§ **WHAT NEEDS TO BE DONE**
Print the data below exactly, but only the lines from the one containing "[r2SCAN] MgGaAlS₃Se (Cm, #8): V/N" down to the one containing "[r2SCAN] CsRbLi₂Br₄ (Imm2, #44), +3.6%", inclusive.

§ **DATA SUPPLIED**
[LDA] Ag2BrI (P4/mmm), on the lattice of Na2BrI: K0 = 23 GPa
[r2SCAN] HfZrB (P21/m), P21/m order with 54% unlike pairs: V/N = 17 Å^3/atom
[HSE06] fluorite-type GeO₂: calculated direct band gap = 3.188 eV; vs experiment: GeO2 (rutile, P42/mnm): band gap = 4.68 eV (10 K, optical absorption)
[r2SCAN] MgGaAlS₃Se (Cm, #8): V/N = 23 Å^3/atom
[HSE06] MgYAu2 (Amm2): K0 = 76 GPa
[HSE06+D3] TiCl₂ (Fmm2, #42), under biaxial strain of +0.5% in the (010) plane: calculated band gap = 1.3 eV
[PBEsol] TaCo₂Al (Fm-3m, #225): D(E) averaged from about 0.2 eV below to about 0.2 eV above EF = 0.466 states/eV per atom, avg. Fermi velocity vF = 2.791 10⁵ m/s, spin polarisation of the electronic states near the Fermi level = 10.87 %, maximum spin magnetic moment on a single atom = 0.970 Bohr magnetons, E_MAE (easy axis > 0) = 0.000 meV/atom, Ku = 0.000 MJ/m³; vs experiment: ordered moment = 0.75 μB (for Co)
[SCAN] NbW₄Si₃C₈ (P3m1, #156) (remark: doubtful: it includes the strain energy of another functional's geometry): heat of formation = 0.3 eV atom⁻¹
[MACE-MPA-0+D3(BJ) (machine-learned potential)] Ba₆HfZr₃O₁₄ (Amm2, #38): V/N = 16 Å^3/atom
[PBEsol] BeZn₂SeTe₂ (P3m1, #156): Debye temperature ΘD from the average sound velocity = 267.2 K
[r2SCAN] CsRbLi₂Br₄ (Imm2, #44), +3.6% shear, axes [100] and [010]: calculated direct band gap = 4.956 eV
[r2SCAN+rVV10] Sn₂H₂Cl₄ (P2₁/c, #14) (remark: doubtful): reciprocal of the direction-averaged inverse hole effective mass = 2.216 mₑ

§ **SOLUTION**
[r2SCAN] MgGaAlS₃Se (Cm, #8): V/N = 23 Å^3/atom
[HSE06] MgYAu2 (Amm2): K0 = 76 GPa
[HSE06+D3] TiCl₂ (Fmm2, #42), under biaxial strain of +0.5% in the (010) plane: calculated band gap = 1.3 eV
[PBEsol] TaCo₂Al (Fm-3m, #225): D(E) averaged from about 0.2 eV below to about 0.2 eV above EF = 0.466 states/eV per atom, avg. Fermi velocity vF = 2.791 10⁵ m/s, spin polarisation of the electronic states near the Fermi level = 10.87 %, maximum spin magnetic moment on a single atom = 0.970 Bohr magnetons, E_MAE (easy axis > 0) = 0.000 meV/atom, Ku = 0.000 MJ/m³; vs experiment: ordered moment = 0.75 μB (for Co)
[SCAN] NbW₄Si₃C₈ (P3m1, #156) (remark: doubtful: it includes the strain energy of another functional's geometry): heat of formation = 0.3 eV atom⁻¹
[MACE-MPA-0+D3(BJ) (machine-learned potential)] Ba₆HfZr₃O₁₄ (Amm2, #38): V/N = 16 Å^3/atom
[PBEsol] BeZn₂SeTe₂ (P3m1, #156): Debye temperature ΘD from the average sound velocity = 267.2 K
[r2SCAN] CsRbLi₂Br₄ (Imm2, #44), +3.6% shear, axes [100] and [010]: calculated direct band gap = 4.956 eV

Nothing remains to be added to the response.